ICSE 2025
Sat 26 April - Sun 4 May 2025 Ottawa, Ontario, Canada

Software testing is crucial to ensure the quality of a software under development. Once a potential bug is identified, a Bug Report (BR) is opened with information to describe and reproduce the found issue. Usually in big companies, hundreds of BRs are opened weekly by different testing teams, which have to be inspected and fixed adequately. This paper is focused on the use of Machine Learning (ML) techniques to automate the Escaped Defect Analysis (EDA), which is an important (but expensive) task to improve the effectiveness of the testing teams. In our work, Escaped Defects (EDs) are bugs or issues that should have been opened by a specific team, but which was accidentally found by another team. The occurrence of EDs is risky, as it is usually related to failures in the testing activities. EDA is usually performed manually by software engineers, who read each BR’s textual content to judge whether it is an ED or not. This is challenging and time-consuming. In our solution, the BR’s content is preprocessed by textual operations and then a feature representation is adopted by a ML classifier to return the probability of EDA labels. This paper presents a ML based approach to classify escaped defects described in bug reports. EDs are bugs missed by the QA team in charge and happened to be uncovered by a different team.
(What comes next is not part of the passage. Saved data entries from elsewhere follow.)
* monoclinic Pd2Au3Al2 (C2/m): r²SCAN mean interband ε″ (800–2500 nm) 30
* cubic LaMgCuGa (F-43m): r²SCAN mean interband ε″ (800–2500 nm) 21
* CaPd9In2 (P4/mmm): r²SCAN mean interband ε″ (800–2500 nm) 42
* CeNiP (P63/mmc): r²SCAN mean interband ε″ (800–2500 nm) 22
* Sc2AlB2 (Cmmm): r²SCAN mean interband ε″ (800–2500 nm) 21
* orthorhombic Pt2PdAl (Fmmm): r²SCAN mean interband ε″ (800–2500 nm) 38
* tetragonal La3BiO2 (I4/mmm): r²SCAN mean interband ε″ (800–2500 nm) 13
* TbPtSn (P-62m): r²SCAN mean interband ε″ (800–2500 nm) 17
* rhombohedral LaIr3 (R-3m): r²SCAN mean interband ε″ (800–2500 nm) 55
* CaTaIr2 (P4/mmm): r²SCAN mean interband ε″ (800–2500 nm) 29
* tetragonal LaPtGe3 (I4mm): r²SCAN mean interband ε″ (800–2500 nm) 24
* hexagonal Ta4InC3 (P63/mmc): r²SCAN mean interband ε″ (800–2500 nm) 23
* orthorhombic Rh6In5Al (Cmmm): r²SCAN mean interband ε″ (800–2500 nm) 20
* orthorhombic Ti5Ru6Ga (Immm): r²SCAN mean interband ε″ (800–2500 nm) 16
* hexagonal Ba2Sr2Zn3Si5 (P-6m2): r²SCAN mean interband ε″ (800–2500 nm) 11
* trigonal La3BiS2 (P-3m1): r²SCAN+rVV10 mean interband ε″ (800–2500 nm) 17
* rhombohedral La4RhAgAu2 (R-3m): r²SCAN mean interband ε″ (800–2500 nm) 23
* monoclinic ScTiW2C3 (Cm): r²SCAN mean interband ε″ (800–2500 nm) 24
* tetragonal ScPdAgAu (I-4m2): r²SCAN mean interband ε″ (800–2500 nm) 24
* tetragonal NbWIr2 (P4/mmm): r²SCAN mean interband ε″ (800–2500 nm) 15
* RuSi (Pnma): r²SCAN mean interband ε″ (800–2500 nm) 16
* monoclinic Y6Ge3SeS2 (C2/m): r²SCAN mean interband ε″ (800–2500 nm) 13
* monoclinic NiGeSe (P21/c): r²SCAN mean interband ε″ (800–2500 nm) 20
* tetragonal Mn2Au (I4/mmm): r²SCAN mean interband ε″ (800–2500 nm) 10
Computed values

compound & space group & functional & remark & total magnetic moment per atom [μ_B/atom] \\
\hline
AgInSi2AsP3 & P1, no. 1 & r2SCAN meta-GGA & - & 0.00 \\
KNaCa2W2Re2O16 & P2, no. 3 & r2SCAN meta-GGA & - & 0.00 \\
Ba2ZrTiO6 & Fm-3m, no. 225 & B3LYP & - & 0.00 \\
Cs2Zn3Se4 & Ibam, no. 72 & r2SCAN meta-GGA & - & 0.00 \\
Cs4PrDy2BiS8 & C2/m, no. 12 & r2SCAN meta-GGA & 4f moments left out & 0.00 \\
Li2CoZnH6 & Fm-3m & GGA-PBEsol & - & 0.00 \\
Ba2AgReN4 & P2_1/m, no. 11 & r2SCAN meta-GGA & - & 0.00 \\
GdMgRuB6 & P2/m, no. 10 & r2SCAN meta-GGA & the magnetic order is undecided & 0.77 \\
Tl2Sr2Pb2Mg3Ge4S16 & I-42d, no. 122 & HSE06 hybrid DFT & - & 0.00 \\
Pd3GeO8 & R-3m, no. 166 & r2SCAN meta-GGA & - & 0.00 \\
La3IrO7 & Cmcm, no. 63 & r2SCAN meta-GGA & - & 0.00 \\
Cr3Te5 & Pm-3m & SCAN & - & 1.52 \\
DFT results

With r2SCAN meta-GGA, we obtain for ceria (CeO2) in #225 (remark: without LO-TO splitting) a highest optical phonon frequency at Γ of 436 1/cm. Experimentally, CeO2 (Fm-3m) has a highest zone-centre phonon of 464 cm⁻¹ (cubic fluorite, ceramic, 300 K, Raman scattering).
Calculations on cubic MoCu2 in #227 (in the MoNi2 lattice) with HSEsol+SOC yield a calculated band gap E_g of 0.00 eV.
Computed values

formula	functional	calculated band-gap energy [eV]	observed
cubic Lu2O3	r2SCANh	5.05	band gap 5.8 eV (cubic)
orthorhombic NaBF4	HSE06+D3	10.49	-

According to RPBE//rev-vdW-DF2, the reaction cyclo[C(CH)CCHCHCH]* → cyclo[C(C)CCHCHCH]* + H* on Al/Sc-terminated Al3Sc(111) (remark: not checked against measurements) has a reaction energy for separately adsorbed reactants and products of 0.66 eV.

Simulation summary

When the initial uptake of tetrakis(ethylmethylamido)hafnium with no inhibitor on pair of bare Pt(111) and, as its reference, amorphous SiO$_{2}$ with 4.1 OH/nm² (precursor partial pressure 10 Pa) is calculated with transition-state theory on rev-vdW-DF2//r²SCAN+rVV10 (no better than guessing on published processes) (remark: this method missed its lab check on sticking probabilities; first steps on ideal surfaces, not a film's selectivity; one patch of a glass that a learned potential made; the slab has a lower form; this approach missed its lab check on selectivity; uptake on Pt(111) may be too high; uptake on SiO2 may be too high), the lg of the substrate-to-substrate uptake rate ratio, Pt(111) divided by SiO$_{2}$, T = 150 °C is 0.0, the lg of the substrate-to-substrate uptake rate ratio, Pt(111) divided by SiO$_{2}$, T = 250 °C is 0.0 and the lg of the substrate-to-substrate uptake rate ratio, Pt(111) divided by SiO$_{2}$, T = 350 °C is 0.0.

First-principles data

r2SCAN+rVV10 gives a HfIr₃ (100)/Y₂S₃ (101̄) stack a shortest film–substrate distance of 2.32 Å and an interface dipole potential of 1.68 eV. r2SCAN+rVV10 gives an Ir (100)/FeGa₃ (001) stack a shortest film–substrate distance of 2.46 Å and an interface dipole potential of 1.37 eV. r2SCAN+rVV10 predicts that Fm-3m TiN(100) on Fm-3m NaH(100) has a shortest film–substrate distance of 2.14 Å and an interface dipole potential of 1.48 eV. r2SCAN+rVV10 predicts that C2/m TaSb2(001) on R-3m RbErO2(10-14) has a shortest film–substrate distance of 1.95 Å and an interface dipole potential of 3.69 eV. r2SCAN+rVV10 predicts that an IrO₂ (100)/BiFeO₃ (112̄0) stack has a shortest film–substrate distance of 1.93 Å. r2SCAN+rVV10 gives a TmAu (110)/SnO (001) stack a shortest film–substrate distance of 2.90 Å and an interface dipole potential of -0.26 eV. r2SCAN+rVV10 predicts that a MoSi₂ (001)/MgPdF₆ (011̄2) stack has a shortest film–substrate distance of 1.61 Å and an interface dipole potential of -2.75 eV. r2SCAN+rVV10 gives I4/mcm Mo2B(101) on R3m MoS2(0001) a shortest film–substrate distance of 2.36 Å and an interface dipole potential of -0.74 eV. r2SCAN+rVV10 gives a cubic NbN (100)/BiF₃ (010) stack a shortest film–substrate distance of 2.11 Å and an interface dipole potential of -1.15 eV. r2SCAN+rVV10 predicts that a FeNi₃ (111)/B (101̄1) stack has a shortest film–substrate distance of 2.04 Å and an interface dipole potential of 0.28 eV. r2SCAN+rVV10 predicts that P-6m2 WC(10-10) on C2/c LiTa3O8(110) has a shortest film–substrate distance of 1.39 Å and an interface dipole potential of 0.20 eV. r2SCAN+rVV10 predicts that R-3m PdCoO2(0001) on P-3m1 Ge2Sb2Te5(0001) has a shortest film–substrate distance of 2.48 Å and an interface dipole potential of 0.11 eV. r2SCAN+rVV10 gives a CoSi₂ (111)/Gd₃BiO₃ (001) stack a shortest film–substrate distance of 1.78 Å and an interface dipole potential of 2.65 eV. r2SCAN+rVV10 predicts that Pmmn Cu3Al(001) on R-3 ZnGeO3(0001) has a shortest film–substrate distance of 1.98 Å and an interface dipole potential of 0.86 eV. r2SCAN+rVV10 predicts that a CoPt (001)/Cu₂CdSnTe₄ (001) stack has a shortest film–substrate distance of 2.48 Å and an interface dipole potential of -0.27 eV. r2SCAN+rVV10 gives a ScPd₃ (110)/CaTa₄O₁₁ (112̄0) stack a shortest film–substrate distance of 2.01 Å and an interface dipole potential of -1.60 eV. r2SCAN+rVV10 gives a TaMoN (001)/CuInTe₂ (001) stack a shortest film–substrate distance of 2.80 Å and an interface dipole potential of -2.83 eV. r2SCAN+rVV10 predicts that Fm-3m NbN(100) on F-43m AlSb(100) has a shortest film–substrate distance of 1.91 Å and an interface dipole potential of -1.57 eV. r2SCAN+rVV10 predicts that I4/mmm In(101) on Pnma LaInO3(110) has a shortest film–substrate distance of 2.18 Å and an interface dipole potential of 1.03 eV. r2SCAN+rVV10 gives a Co₂MnSi (110)/SiGe (110) stack a shortest film–substrate distance of 2.22 Å and an interface dipole potential of -0.01 eV. r2SCAN+rVV10 predicts that P-3m1 Ni2In3(10-10) on F-43m AlAs(110) has a shortest film–substrate distance of 2.34 Å and an interface dipole potential of -0.33 eV. r2SCAN+rVV10 predicts that a TiH₂ (112)/LiTaO₃ (112̄0) stack has a shortest film–substrate distance of 1.88 Å and an interface dipole potential of -0.29 eV. r2SCAN+rVV10 gives a PdSi (011)/cubic CdS (110) stack a shortest film–substrate distance of 2.14 Å and an interface dipole potential of 0.06 eV. r2SCAN+rVV10 predicts that a TaB (010)/cubic CdS (110) stack has a shortest film–substrate distance of 2.34 Å and an interface dipole potential of -0.47 eV.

To automate the identification of EDs (a costly and error-prone task), a dataset of a partner company is leveraged, text processing operators are adopted for feature engineering and 6 classical ML algorithms are applied. The results show satisfactory accuracy and AUC and the experiments indicate a good trade-off between the number of EDs correctly identified and the number of BRs that have to be inspected in the EDA.